The number of drug or alcohol-related offences which resulted in a child being excluded from Brentwood schools doubled in the last two years, the Recorder can reveal.

In the academic period 2008/09, there were 10 incidents which led to a child being excluded from school for drugs or alcohol offences. In 2009/10 there were 20.

Not one of the children was expelled permanently, all were banned temporarily and all from mainstream secondary schools.

Freedom of Information officers at Essex County Council say that data for the last school year is not yet available.

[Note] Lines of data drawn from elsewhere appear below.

Cs 13.152 7.988 22.708
I 15.288 16.046 22.725
I 3.614 3.449 23.972
I 5.859 11.496 23.977
I 4.461 7.553 24.14
I 6.648 15.633 24.15
Th 5.336 0.7 24.302
Cs 12.223 3.107 24.312
Th 7.495 8.697 24.302
Th 6.451 5.021 24.408
I 14.392 11.103 24.352
Th 8.667 13.115 24.419
I 8.315 2.229 24.524
I 10.466 10.258 24.545
I 9.517 6.149 24.65
I 11.73 14.237 24.645
I 13.485 6.108 26.003
Cs 15.64 14.156 26.018
Th 6.828 2.666 27.145
Th 7.911 6.639 27.234
Th 8.972 10.746 27.153
Th 10.121 14.72 27.237
I 3.968 1.272 27.414
I 6.135 9.294 27.388
I 5.034 5.292 27.456
I 7.229 13.387 27.452
Cs 14.326 9.33 27.626
I 8.352 0.12 28.332
I 9.316 4.088 28.487
I 10.385 8.217 28.451
I 11.463 12.145 28.515
I 3.564 12.208 29.034

A (1-20) slab (8 Cs, 40 I and 16 Th atoms), relaxed in r2SCAN+rVV10 with the first 22 atoms held:
64
Lattice="11.8904 0 0 2.0675 16.5449 0 0 0 29.6648" pbc="T T F"
Th 10.521 1.984 13.04
Th 11.553 10.252 13.05
I 4.689 3.776 13.174
Cs 5.723 12.048 13.174
Th 10.747 5.568 13.307
Th 11.783 13.845 13.297
I 12.768 7.69 14.732
I 13.792 15.973 14.728
Cs 3.858 0.584 14.832
I 0.793 3.526 14.839
I 7.953 5.916 14.839
I 4.892 8.856 14.832
I 1.83 11.796 14.826
I 8.991 14.186 14.826
I 7.881 1.74 14.937
I 8.905 10.023 14.933
Th 9.891 3.868 16.368
Th 10.927 12.145 16.358
Cs 4.061 5.664 16.491
I 5.094 13.937 16.491
Th 10.121 7.46 16.615
Th 11.153 15.728 16.625
I 11.313 10.084 8.02
I 10.158 1.821 8.08
I 10.523 6.104 8.143
I 11.658 14.38 8.138
I 6.153 10.294 9.939
Cs 5.422 1.922 10.072
Th 11.431 3.846 10.192
Th 12.463 12.091 10.196
Th 11.912 8.002 10.293
Th 12.999 16.249 10.321
I 1.955 5.646 11.179
I 1.445 1.551 11.338
I 8.569 4.037 11.423
I 2.435 9.777 11.372
I 9.627 12.305 11.437
I 2.891 13.867 11.413
Cs 5.574 7.141 11.639
I 6.536 15.386 11.611
I 9.229 8.178 11.704
I 10.292 16.44 11.696
I 11.413 1.254 17.976
I 12.478 9.52 17.958
Cs 4.249 10.624 18.022
I 12.064 5.424 18.173
I 7.979 12.009 18.174
I 8.364 16.282 18.16
I 6.919 3.859 18.252
I 7.364 7.936 18.299
I 13.038 13.673 18.264
I 3.21 2.478 18.527
Th 8.702 1.445 19.353
Th 9.791 9.721 19.362
Th 9.228 5.633 19.469
Th 10.122 13.964 19.588
Cs 4.596 15.588 19.721
I 3.737 7.401 19.888
Cs 2.025 4.617 21.355
I 10.16 3.356 21.522
I 11.183 11.609 21.479
I 11.731 15.926 21.531
I 10.591 7.587 21.59
I 7.73 14.277 21.608

A (121) slab (8 Cs, 40 I and 16 Th atoms), relaxed in r2SCAN+rVV10 with the first 22 atoms held:
64
Lattice="13.6519 0 0 -5.2678 14.4112 0 0 0 29.662" pbc="T T F"
Th 3.12 1.307 13.044
Th 7.306 8.504 13.043
I -0.616 6.402 13.172
Cs 3.576 13.607 13.172
Th 5.114 4.299 13.301
Th 9.299 11.496 13.3
I 0.61 0.001 14.725
I 4.79 7.206 14.735
I 7.538 2.871 14.825
Cs 11.762 3.359 14.831
I 2.334 3.846 14.837
I -1.915 10.085 14.834
I 2.302 10.564 14.831
I 6.52 11.043 14.828
I 9.263 6.717 14.937
I -0.186 13.923 14.927
Th 4.759 2.418 16.361
Th 8.957 9.633 16.362
I 10.489 0.316 16.49
Cs 1.029 7.521 16.49
Th 6.753 5.41 16.618
Th -2.701 12.625 16.619
I 1.342 4.554 8.037
I 7.506 8.15 8.044
I 3.507 0.807 8.149
I -3.954 11.84 8.106
I 5.697 4.53 8.183
Cs 7.804 1.233 8.313
I 2.246 12.396 9.786
Cs -1.947 5.327 9.933
Th 3.387 3.339 10.093
Th 7.689 10.511 10.181
Th 5.664 6.917 10.322
Th -3.816 14.156 10.297
I 10.101 2.228 11.105
I 10.104 8.963 11.407
I 4.82 9.806 11.38
I 6.957 13.321 11.42
I 5.85 1.784 11.473
I 0.575 2.561 11.497
I 2.84 6.187 11.504
I 7.947 5.449 11.694
Cs 0.721 9.553 11.654
I -1.564 12.656 11.693
I 2.034 1.241 17.977
I -0.326 4.366 18.047
I 6.195 8.446 17.985
Cs 3.919 11.511 18.016
I -2.325 7.788 18.214
I -0.182 11.298 18.245
I 9.277 4.052 18.297
I 4.012 4.93 18.253
I 8.169 12.158 18.252
Th 8.48 6.97 19.337
I 7.468 0.328 19.367
Th -0.956 14.167 19.381
Th 6.396 3.34 19.482
Th -3.056 10.603 19.462
Cs 12.17 1.343 19.602
I 2.459 8.638 19.706
I 4.239 2.143 21.487
I 8.544 9.286 21.507
I 6.762 5.651 21.625
I -2.956 13.019 21.553

A (-123) slab (8 Cs, 40 I and 16 Th atoms), relaxed in r2SCAN+rVV10 with the first 18 atoms held:
64
Lattice="13.6519 0 0 -1.8023 16.5759 0 0 0 28.311" pbc="T T F"
I 7.198 5.136 12.91
Cs 6.297 13.424 12.91
I 4.247 2.272 13.959
I 3.353 10.563 13.971
Th 1.823 0.197 14.189
I 3.425 6.36 14.22
Th 0.915 8.489 14.181
I 2.536 14.64 14.215
Cs 8.471 1.985 14.352
I 7.57 10.273 14.352
Th 1.468 3.773 14.516
I 12.605 5.906 14.49
Th 0.573 12.057 14.524
I 11.715 14.186 14.485
I 12.695 1.698 14.746
I 11.787 9.983 14.734
Cs 8.844 7.122 15.795
I 7.942 15.409 15.795
I 0.532 2.052 8.107
I 0.066 6.199 8.057
I -0.381 10.319 8.117
I 8.287 13.965 8.138
I -0.836 14.5 8.052
I 9.554 1.599 8.239
I 9.074 5.655 8.33
I 8.677 9.847 8.307
Th 11.694 3.882 8.924
Th 11.201 7.997 8.898
Th 10.786 12.156 8.922
Cs 3.318 14.508 8.864
Th 10.286 16.332 8.863
I 4.979 11.533 9.893
Cs 6.104 3.314 10.015
I 2.627 0.173 11.054
I 1.75 8.437 11.061
I 6.881 0.032 11.301
I 2.064 4.232 11.265
I 1.068 12.526 11.302
Th -1.544 14.519 11.339
Th -0.593 6.196 11.36
Th -0.182 1.827 11.486
Cs 6.15 8.469 11.512
Th -1.075 10.073 11.503
I 10.224 7.832 11.827
I 9.9 12.061 11.84
I 9.294 16.141 11.785
I 10.799 3.749 11.85
Th 3.255 1.994 16.939
Th 2.346 10.285 16.947
I 9.964 3.829 17.126
Th 2.708 6.016 17.101
Th 1.723 14.327 17.086
I 5.671 0.058 17.638
I 0.272 7.97 17.605
I 4.787 8.354 17.64
Cs 8.772 12.161 17.601
I -0.701 16.329 17.56
I 0.671 3.706 17.756
I 5.243 4.315 17.843
I -0.235 11.972 17.759
I 4.296 12.643 17.812
I 10.351 9.033 18.476
Cs 10.841 0.679 18.846
I 10.74 14.239 19.938

A (101) slab (4 Cs, 20 I and 8 Th atoms), relaxed in r2SCAN+rVV10 with the first 14 atoms held:
32
Lattice="7.7375 0 0 1.9301 15.222 0 0 0 26.6665" pbc="T T F"
I 0.965 6.775 12.047
I 4.831 6.772 12.032
Th 2.901 9.395 12.146
Th 6.763 9.39 12.153
I 4.839 11.825 12.932
I 8.694 11.821 12.935
I 0.966 0.29 13.732
Cs 4.835 0.29 13.732
I 2.905 3.981 14.528
I 6.76 3.977 14.532
Th 0.961 6.407 15.317
Th 4.836 6.412 15.31
I 2.897 9.027 15.417
I 6.769 9.03 15.431
I 0.958 5.219 8.09
Cs 4.826 5.294 8.225
I 2.899 8.944 8.903
I 6.766 8.935 8.91
I 2.897 13.793 9.474
Th 4.845 11.305 9.842
Th 8.689 11.303 9.841
I 6.77 13.827 9.774
Cs 0.962 2.615 10.794
I 4.83 2.753 10.871
I 6.764 13.012 16.573
Cs 2.895 13.175 16.56
Th 2.914 4.503 17.621
Th 6.752 4.5 17.623
I 4.831 1.976 17.68
I 0.964 2.012 17.985
I 4.833 6.879 18.542
I 0.964 6.866 18.553

A (-121) slab (8 Cs, 40 I and 16 Th atoms), relaxed in r2SCAN+rVV10 with the first 26 atoms held:
64
Lattice="12.5056 0 0 -6.7555 15.2437 0 0 0 29.3812" pbc="T T F"
I 9.662 0.699 12.345
I 8.369 4.712 12.308
I 6.285 8.319 12.331
I 5.006 12.331 12.309
Th 0.193 0.084 13.176
Th -3.188 7.71 13.166
I 5.655 1.699 13.326
Cs 2.278 9.321 13.326
Th -1.387 3.314 13.476
Th -4.762 10.932 13.485
I 1.649 2.7 14.307
I -0.451 6.311 14.343
I -1.73 10.323 14.321
I -3.814 13.93 14.343
I 3.668 6.36 15.038
Cs 0.29 13.982 15.038
I 7.786 6.408 15.733
I 4.394 14.034 15.732
I 9.065 2.397 15.755
I 5.687 10.02 15.769
Th -0.408 1.787 16.59
Th -3.783 9.405 16.6
Cs 5.058 3.398 16.75
I 1.68 11.02 16.75
Th -1.982 5.01 16.909
Th -5.363 12.636 16.9
I 4.753 3.079 8.305
I 7.918 6.909 8.481
I 6.097 10.789 8.531
Cs 2.235 11.093 8.519
I 4.429 14.454 8.538
I 9.475 3.168 8.586
I -2.641 12.339 9.729
I 2.957 7.921 9.934
Cs 6.58 0.465 9.955
Th -4.05 9.492 10.241
Th -5.593 13.379 10.236
Th -0.687 1.826 10.284
Th -2.245 5.778 10.253
I 2.345 0.989 10.827
I 0.662 4.645 10.849
I -1.03 8.652 10.782
Cs 4.485 4.859 11.502
I 0.929 12.433 11.638
I 2.56 0.489 17.576
I -0.806 8.108 17.599
I 1.048 4.38 17.824
I -2.33 12.027 17.771
I 6.412 0.328 18.371
Cs 3.007 7.821 18.367
I 8.419 4.189 19.336
I 6.765 8.088 19.279
I 5.06 11.821 19.386
I 10.156 0.395 19.452
Th -2.755 7.055 19.698
Th -6.088 14.723 19.716
Th -1.06 3.29 19.829
Th -4.397 10.9 19.809
Cs 0.756 12.57 19.992
I 4.369 4.925 20.091
I -1.851 9.701 21.342
I 1.355 2.009 21.447
I -0.476 5.898 21.553
I -3.851 13.486 21.589

A (1-20) slab (8 Cs, 40 I and 16 Th atoms), relaxed in r2SCAN+rVV10 with the first 22 atoms held:
64
Lattice="11.8904 0 0 2.0675 16.5449 0 0 0 29.6648" pbc="T T F"
Th 11.147 0.092 13.05
Th 12.183 8.369 13.04
Cs 5.317 1.888 13.174
I 6.351 10.16 13.174
Th 11.377 3.684 13.297
Th 12.409 11.952 13.307
I 1.496 5.812 14.728
I 2.54 14.074 14.732
I 1.425 1.636 14.826
I 8.585 4.026 14.826
Cs 5.52 6.968 14.832
I 2.454 9.911 14.839
I 9.615 12.301 14.839
I 6.554 15.241 14.832
I 9.543 8.124 14.937
I 10.567 16.407 14.933
Th 10.521 1.984 16.358
Th 11.553 10.252 16.368
I 4.689 3.776 16.491
Cs 5.723 12.048 16.491
Th 10.747 5.568 16.625
Th 11.783 13.845 16.615
I 13.064 16.459 7.986
I 11.294 4.19 8.127
I 11.618 8.173 8.134
I 3.724 9.848 8.092
I 12.178 12.499 8.209
Cs 6.828 8.344 9.918
I 5.765 0.122 9.986
Th 1.328 10.121 10.074
Th 12.066 1.921 10.189
Th 12.585 6.114 10.307
Th 13.569 14.397 10.301
I 9.231 2.147 11.429
I 2.468 3.708 11.425
I 10.302 10.42 11.407
I 4.101 16.162 11.384
I 3.082 7.83 11.523
I 3.441 12.088 11.527
Cs 7.206 13.465 11.583
I 6.159 5.207 11.659
I 9.884 6.286 11.693
I 10.894 14.571 11.72
Cs 3.786 0.439 17.964
I 1.179 7.641 17.991
I 2.174 15.923 17.995
I 8.552 10.242 18.225
I 1.824 11.814 18.183
I 0.757 3.512 18.279
I 7.907 6.039 18.309
I 8.991 14.33 18.257
I 4.873 8.888 18.762
Th 10.335 7.864 19.326
Th 11.343 16.146 19.387
I 7.062 1.95 19.513
Th 9.744 3.701 19.489
Th 10.858 12.022 19.452
Cs 3.979 5.461 19.6
I 5.398 13.828 19.913
Cs 3.577 11.16 21.427
I 10.81 1.461 21.489
I 11.796 9.727 21.514
I 12.268 13.995 21.548
I 11.072 5.735 21.575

The trend has been highlighted just a week after it was revealed that a Year Eight pupil at the Anglo-European School in Ingatestone was excluded after being found in possession of cannabis.

Addiction

Reformed addict Paul Hannaford, who gives hard-hitting talks to pupils about addiction, has said the drugs problem is worse than the figures suggest.

He said: “The amount they catch compared with the amount that goes on is probably one in ten. Cannabis is massive in this country – not just in Brentwood, but in all schools.”

Mr Hannaford estimates he has spoken to more than 6,000 children in the borough. He said: “I was in one Brentwood school recently and a boy came up to me, he was in Year Nine and he said he smoked cannabis regularly. He said to me ‘I wish you’d have come in to talk at my school when I was in year six or seven’.

“The education is where it’s got to come from. Like the sun is in the sky there will always be cannabis and there will always be cocaine, but we have to get as many children educated as possible, as young as possible.”

The term ‘drugs and alcohol offences’ shows the data taken from the census of schools and includes: alcohol abuse, drug dealing, inappropriate use of proscribed drugs, possession of drugs, smoking or substance abuse.